Luckily for him, Stallings has much else to recommend him as a historical figure. For one, he was signed (or so the story goes—history is pretty sketchy for this period in baseball history) by Harry Wright to a professional contract.
An English-born cricketer, Wright “converted” to baseball and founded the first professional team in 1869. In the 1880s, Wright was managing the Phillies and signed Stallings away from the Virginia Military Institute. Wright evidently overestimated the youngster’s talent, as Stallings was cut during spring training.
Stallings bounced around for a bit until returning to the Phillies in 1897 as a manager and very occasional player. Taking over a team that had finished eighth the year before, Stallings led them to 10th. (The NL was 12 teams that year, including a St. Louis squad that went 29-102.)
Stalling was somewhat … let’s say abrasive as a manager through his career, but no more so than during his time with the Phillies. Stallings more-or-less instantly alienated Jack Taylor who had led the team in ERA the previous three seasons. Taylor dropped to a 16-20 record and frequently showed up for games intoxicated. After a collective 74-104 record, Stallings was relieved of his duties as Phillies manager midway through the 1898 season.
After a brief run with the Tigers in 1901, Stallings’ next job was running the New York Highlanders in 1909. Taking over a team that had gone 51-103 in ’08, Stallings drove it to a nearly .500 record the following season. Midway through an even better 1910 campaign, however, Stallings was fired after coming into conflict with Hal Chase.
Stallings had his flaws as a manager, but in this case he was in the right. Even by the standards of the time, Chase was a deceitful fellow. It was widely believed that Chase was throwing games to get Stallings fired. Later, Chase stopped showing up altogether, and Stallings announced to Highlander ownership that one of them had to go.
Improbably, Highlander management choose Chase to stay, and the team—second in 1910—dropped to sixth the next year.
In 1913, Stallings took over the Boston Braves. His first season the team went 69-82 and finished fifth. The Braves seemed to be on a similar path in 1914, sitting in last place at 26-40, 15 games out of first. Improbably, after going 18-10 in July, the Braves would go 45-11 (.803) in August and September to claim the pennant.

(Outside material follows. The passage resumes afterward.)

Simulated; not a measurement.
{"fragment": "AlCp", "formula": "AlC5H5", "abbreviations": {"Cp": "cyclopentadienyl, C5H5"}, "face": "θ-CuAl₂(001)", "about": "Part of a network of reactions for the thermal atomic layer deposition of CuAl2 on itself. The slab was cut from the crystal at rev-vdW-DF2's lattice (a = 6.044, c = 4.870 Å), and is 7.1 Å thick, with its lowest 55% of atoms held and Al outermost. In rev-vdW-DF2 it had the lowest surface energy of 29 endings of 9 low-index faces that aren't polar, each in its smallest cell, at chemical potentials midway between those of the film's equilibria with its two neighbouring solids. In rev-vdW-DF2's tests of this slab with Cl, CO and an adatom, a finer k-mesh than the energies' moved an energy of adsorption by up to 0.07 eV (5.8%), a wider cell (where the site was the same) by 0.02 eV (1.8%), and more held layers by 0.10 eV (8.0%), where the percentages are of those energies' mean size. The film is taken to be this form of the crystal, though it may grow in another, or be amorphous.", "method": "Plane-wave PAW DFT. rev-vdW-DF2 made the structures and vibrations, from starts that learned potentials proposed, and r²SCAN+rVV10, optB88-vdW and RPBE are single points on those structures. optB88-vdW is close kin to rev-vdW-DF2, so their agreement shows little, and RPBE has no dispersion, so it binds large fragments too weakly. A star marks what is adsorbed. Each fragment is alone in its cell on a clean face, where a film that grows is crowded and rough. Energies are electronic, with no zero-point energy unless they say so. The slab is Al64Cu24, with its lowest 48 atoms held, in a cell of 1.46 nm² by 25 Å, with a dipole correction. Its k-mesh is 3×3 for structures and 3×3 for energies, which are extrapolated from a Gaussian smearing of 0.2 eV. Each energy had a search for lower electronic states. rev-vdW-DF2's also tested for a magnet, and the other methods have spin only where it found one. Free molecules and solids were relaxed in rev-vdW-DF2 too, in cells and meshes of their own, and each method has one cutoff for them and the slab. Atoms count as bonded within 1.22 times the sum of their covalent radii plus 0.1 Å, and hollows of different stacking aren't told apart.", "search": "The learned potential PET-MAD relaxed 112 starts, which were made by docking it at random sites. It then tried 96 changes to the lowest. Another learned potential relaxed 144 more starts. DFT relaxed 5 of the proposed structures.", "known_errors": ["Against 9 binding energies of H, O and small molecules on Ru, Rh and Ir, derived from measurements, the mean absolute error was 0.33 eV (29% of the mean size) in rev-vdW-DF2, 0.49 (43%) in r²SCAN+rVV10, 0.33 (29%) in optB88-vdW and 0.29 (25%) in RPBE. In rev-vdW-DF2, all of them were too strong. RPBE's error is mostly that of NH₃ and two alkanes, which it binds too weakly or not at all. In rev-vdW-DF2, 7 differences between them of over 0.2 eV (0.61 on average) were 25% off, and 100% had the right sign. So rev-vdW-DF2 missed our pass mark (0.2 eV and 25%, with differences under 50% off and 85% right in sign). Trends between faces are barely tested. No measured case had a halogen, a precursor or a large ligand, or was on Mo or a compound.", "In all 26 whole reactions that were checked against tabulated enthalpies (of metal halides, carbonyls and RuO₄), all four methods put the way from the gaseous precursor to the film too far uphill, by a mean 1.6 to 1.9 eV a molecule (47% to 57% of the mean size). Their spread doesn't show this error, and how it's shared among the steps is unknown.", "A random 75 early fragments were searched again, about three times as hard and from another seed. In rev-vdW-DF2 that found a state over 0.1 eV lower (3% of a mean formation energy) in 6 of them, by at most 0.8 eV. The larger ones among them had had about 50 to 65 starts on PET-MAD, where later ones have 112."], "adsorption_energy_eV": {"reaction": "AlCp(g) → Al(Cp)*", "rev-vdW-DF2": -1.29, "r²SCAN+rVV10": -1.55, "optB88-vdW": -1.28, "RPBE": -0.85, "range": "0.70 eV, 56% of their mean size (0.27 eV without RPBE)", "signs": "agree"}, "formation_energy_eV": {"reaction": "Al(solid) + 5 CH4(g) → Al(Cp)* + 7.5 H2(g)", "rev-vdW-DF2": 5.43, "r²SCAN+rVV10": 6.19, "optB88-vdW": 5.3, "RPBE": 6.37, "range": "1.07 eV, 18% of their mean size (0.89 eV without RPBE)", "signs": "agree"}, "desorption": {"about": "Whole, by detailed balance with an ideal gas, assuming that every collision sticks with no barrier, on 15 sites a nm². It may react sooner. The adsorbate's atoms vibrate harmonically on a rigid slab, with imaginary modes and those under 50 cm⁻¹ raised to that, which understates the entropy of what is loosely bound.", "°C": [200, 300, 400], "rev-vdW-DF2_zero_point_change_on_adsorbing_eV": 0.03, "free_energy_of_adsorption_at_10_Pa_eV": {"rev-vdW-DF2": [-0.1, 0.14, 0.37], "r²SCAN+rVV10": [-0.36, -0.12, 0.11], "optB88-vdW": [-0.09, 0.15, 0.38], "RPBE": [0.34, 0.58, 0.81]}, "log10_rate_constant_per_s": {"rev-vdW-DF2": [2.9, 5.1, 6.6], "r²SCAN+rVV10": [0.1, 2.8, 4.7], "optB88-vdW": [3.0, 5.2, 6.7], "RPBE": [7.6, 9.0, 9.9], "range": [7.5, 6.2, 5.2], "range_without_RPBE": [2.9, 2.4, 2.0]}}, "in_rev-vdW-DF2": {"bonded": "Al to 3 Al", "bonds_to_the_slab_Å": {"Al1–Al(s)": [2.6, 2.81, 2.81]}, "own_bonds_Å": {"Al1–C2": 2.33, "Al1–C4": 2.32, "C2–C4": 1.42, "Al1–C6": 2.27, "C4–C6": 1.43, "Al1–C8": 2.26, "C6–C8": 1.42, "Al1–C10": 2.28, "C2–C10": 1.42, "C8–C10": 1.43}, "bader_charge_e": 0.01, "bader_charges_e": {"Al1": 0.77, "C2": -0.18, "C4": -0.19, "C6": -0.23, "C8": -0.22, "C10": -0.22}, "work_function_eV": {"clean": 4.06, "with_it": 3.72}, "largest_move_of_a_slab_atom_Å": 0.2, "wavenumbers_cm-1": "25 35 41 83 100 137 215 221 401 581 584 780 785 807 836 838 876 877 1001 1004 1051 1052 1115 1246 1339 1341 1415 1421 3127 3131 3142 3143 3154", "poses_and_their_eV_above_it_on_the_structures_mesh": [["Al to 3 Al", 0.0], ["Al to 4 Al and 1 Cu; C to 1 Al (×3)", 0.19], ["Al to 4 Al and 1 Cu; C to 1 Al (×2)", 0.22], ["Al to 4 Al and 1 Cu; C to 1 Al (×2)", 0.32]], "structure_Å": "Al1 0.00 0.00 2.10; C2 -0.99 -0.09 4.21; H3 -2.01 -0.44 4.33; C4 0.18 -0.90 4.24; H5 0.20 -1.98 4.39; C6 1.30 -0.07 3.96; H7 2.34 -0.40 3.90; C8 0.83 1.26 3.79; H9 1.44 2.13 3.54; C10 -0.59 1.24 3.93; H11 -1.25 2.10 3.82; Al(s) 1.88 -0.11 0.02; Al(s) -1.25 -1.26 0.19; Al(s) -0.07 1.86 -0.01"}, "run_times": ["a search for a fragment's poses with the learned potential PET-MAD (99 atoms): 505 s on 16 vCPUs (AMD EPYC).", "relaxations with a learned potential, and not DFT (99 atoms): 22 s on one shared H100.", "rev-vdW-DF2 relaxation of a slab, 6 runs (88 to 99 atoms): 45 to 809 s each on 16 vCPUs (AMD EPYC, Intel Xeon).", "rev-vdW-DF2 single point on a slab, with a search for lower electronic states, 3 runs (88 to 99 atoms): 29 to 257 s each on 16 vCPUs (AMD EPYC).", "r²SCAN+rVV10 single point on a slab, with a search for lower electronic states, 2 runs (88 to 99 atoms): 112 to 174 s each on 16 vCPUs (AMD EPYC).", "optB88-vdW single point on a slab, with a search for lower electronic states, 2 runs (88 to 99 atoms): 32 to 48 s each on 16 vCPUs (AMD EPYC).", "RPBE single point on a slab, with a search for lower electronic states, 2 runs (88 to 99 atoms): 34 to 126 s each on 16 vCPUs (AMD EPYC, Intel Xeon).", "rev-vdW-DF2 force constants of an adsorbate by finite differences in the DFT code, 2 runs (99 atoms): 1,190 to 2,123 s each on 16 vCPUs (Intel Xeon)."]}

In the World Series the Braves swept the 99-win Philadelphia Athletics to claim their only title while in Boston. It would be the peak of Stallings’ managerial career, although he remained active managing long after his major league time ended.
And it is a good thing Stallings kept managing, because that no doubt led to the many stories about him. Stallings ripped his players almost constantly, the invective coming from the bench belying his gentle nature off the field. After the title of 1914, many of Stallings’ players bought cars with their World Series shares, prompting Stallings to invent derisive nicknames for every member of the team based solely on their preferred make.

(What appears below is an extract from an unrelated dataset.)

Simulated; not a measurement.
{"series": "Vacancies, alone or with a guest, diffusing along the Σ5 (210)[001] symmetric tilt boundary of MgO (rock salt)", "what_changes": "the moving element or its charge", "about": "These values are gathered from the members' own records, and the series may have further members that aren't given here. A pair of members is compared in the methods that have both. The methods disagree on it if two put it in opposite orders, each by more than any stated margin, and it's otherwise too close to tell if one is within that margin. Signs are counted likewise. A percentage is null where the mean size is within the margin. Agreement between methods doesn't show that they're right.", "quantities": [{"quantity": "migration barrier in the easiest direction, in eV", "methods_and_checks": ["r²SCAN forms and saddles in the DFT code, from a learned potential's search, with the other methods as single points on those structures, scaled to their own lattices. They're at 0 K, with one defect in a small periodic cell. Each migration barrier counts from the lowest state in its own cell, so a boundary that binds the mover can have a higher one than the crystal and still carry more. A migration barrier leaves out the cost of forming the defect. A charged cell has no correction for its images. No antisites were sought. DD-PBE0 is a dielectric-dependent hybrid, whose share of exact exchange, 0.333, is one over r²SCAN's electronic permittivity of the host. Our values of diffusion for this sort of material haven't been compared with measurements."], "members": [{"member": "the O vacancy, at charge +2", "r²SCAN": 1.36, "HSE06": 1.34, "DD-PBE0": 1.37, "PBEsol": 1.3}, {"member": "the O vacancy, at charge 0", "note": "For the O vacancy, at the boundary: the final single point at its highest point along [001] is magnetic, which lowers it by 0.11 eV in r²SCAN, and it wasn't relaxed in that state.", "r²SCAN": 2.88, "HSE06": 2.95, "DD-PBE0": 3.06, "PBEsol": 2.61}], "agreement": {"margin": 0.05, "all methods": {"on_each_member's_sign": {"agree": 2, "disagree": 0}, "on_each_pair's_order": {"agree": 1, "disagree": 0}}, "HSE06 against r²SCAN": {"on_each_member's_sign": {"agree": 2, "disagree": 0}, "on_each_pair's_order": {"agree": 1, "disagree": 0}, "mean_difference": 0.025, "mean_absolute_difference_as_percent_of_the_mean_size": 2.1, "mean_absolute_difference_in_changes_between_members_as_percent_of_their_mean_size": 5.9}, "DD-PBE0 against r²SCAN": {"on_each_member's_sign": {"agree": 2, "disagree": 0}, "on_each_pair's_order": {"agree": 1, "disagree": 0}, "mean_difference": 0.095, "mean_absolute_difference_as_percent_of_the_mean_size": 4.5, "mean_absolute_difference_in_changes_between_members_as_percent_of_their_mean_size": 11.2}, "PBEsol against r²SCAN": {"on_each_member's_sign": {"agree": 2, "disagree": 0}, "on_each_pair's_order": {"agree": 1, "disagree": 0}, "mean_difference": -0.165, "mean_absolute_difference_as_percent_of_the_mean_size": 7.8, "mean_absolute_difference_in_changes_between_members_as_percent_of_their_mean_size": 13.8}}}, {"quantity": "migration barrier in the easiest direction less the perfect crystal's, in eV", "methods_and_checks": ["r²SCAN forms and saddles in the DFT code, from a learned potential's search, with the other methods as single points on those structures, scaled to their own lattices. They're at 0 K, with one defect in a small periodic cell. Each migration barrier counts from the lowest state in its own cell, so a boundary that binds the mover can have a higher one than the crystal and still carry more. A migration barrier leaves out the cost of forming the defect. A charged cell has no correction for its images. No antisites were sought. DD-PBE0 is a dielectric-dependent hybrid, whose share of exact exchange, 0.333, is one over r²SCAN's electronic permittivity of the host. Our values of diffusion for this sort of material haven't been compared with measurements."], "members": [{"member": "the O vacancy, at charge +2", "r²SCAN": -0.86, "HSE06": -0.83, "DD-PBE0": -0.85, "PBEsol": -0.78}, {"member": "the O vacancy, at charge 0", "note": "For the O vacancy, at the boundary: the final single point at its highest point along [001] is magnetic, which lowers it by 0.11 eV in r²SCAN, and it wasn't relaxed in that state. For the O vacancy, in the perfect crystal: the final single point at its highest point in any direction is magnetic, which lowers it by 0.16 eV in r²SCAN, and it wasn't relaxed in that state.", "r²SCAN": -1.8, "HSE06": -1.8, "DD-PBE0": -1.88, "PBEsol": -1.64}], "agreement": {"margin": 0.05, "all methods": {"on_each_member's_sign": {"agree": 2, "disagree": 0}, "on_each_pair's_order": {"agree": 1, "disagree": 0}}, "HSE06 against r²SCAN": {"on_each_member's_sign": {"agree": 2, "disagree": 0}, "on_each_pair's_order": {"agree": 1, "disagree": 0}, "mean_difference": 0.015, "mean_absolute_difference_as_percent_of_the_mean_size": 1.1, "mean_absolute_difference_in_changes_between_members_as_percent_of_their_mean_size": 3.2}, "DD-PBE0 against r²SCAN": {"on_each_member's_sign": {"agree": 2, "disagree": 0}, "on_each_pair's_order": {"agree": 1, "disagree": 0}, "mean_difference": -0.035, "mean_absolute_difference_as_percent_of_the_mean_size": 3.4, "mean_absolute_difference_in_changes_between_members_as_percent_of_their_mean_size": 9.6}, "PBEsol against r²SCAN": {"on_each_member's_sign": {"agree": 2, "disagree": 0}, "on_each_pair's_order": {"agree": 1, "disagree": 0}, "mean_difference": 0.12, "mean_absolute_difference_as_percent_of_the_mean_size": 9.0, "mean_absolute_difference_in_changes_between_members_as_percent_of_their_mean_size": 8.5}}}]}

Stallings was also wildly idiosyncratic. One source says Stallings loathed the color yellow to the extent that he would demand yellow ballpark signs be painted over before he would let his team take the field.
That’s probably more fiction than fact, but other parts of Stallings’ behavior are more widely cited. He could not suffer any scraps of garbage or pieces of paper strewn around the dugout and field. His own players, after a period of Stallings’ unique brand of encouragement, presumably learned not to leave anything lying around.
Opponents, however, quickly figured this out, and for the duration of his career Stallings was treated to a never-ending stream of assorted paper rubbish, provided by the other side and floating around the field.
Stallings was also notoriously superstitious. Supposedly, if his team began to rally while he was a particular position (no matter how comfortable or not) he would stick in that position until the rally ended. I’m not sure I entirely buy this—how did he give signs?—but I can’t rule it out.
Stallings once sent a scout out to observe Honus Wagner, only to have the scout return with word that Wagner would not cut it in the majors, but that the team should sign Kid Elberfeld instead. Elberfeld wasn’t a bad ballplayer, but Wagner, of course, was Wagner.
It only seems right to end a column about Stallings with a story about the end of his life, even one that is widely recognized as apocryphal. As Stallings was dying, someone asked what caused the bad heart was that killing him. “Oh,” Stallings moaned. “Those base-on-balls!”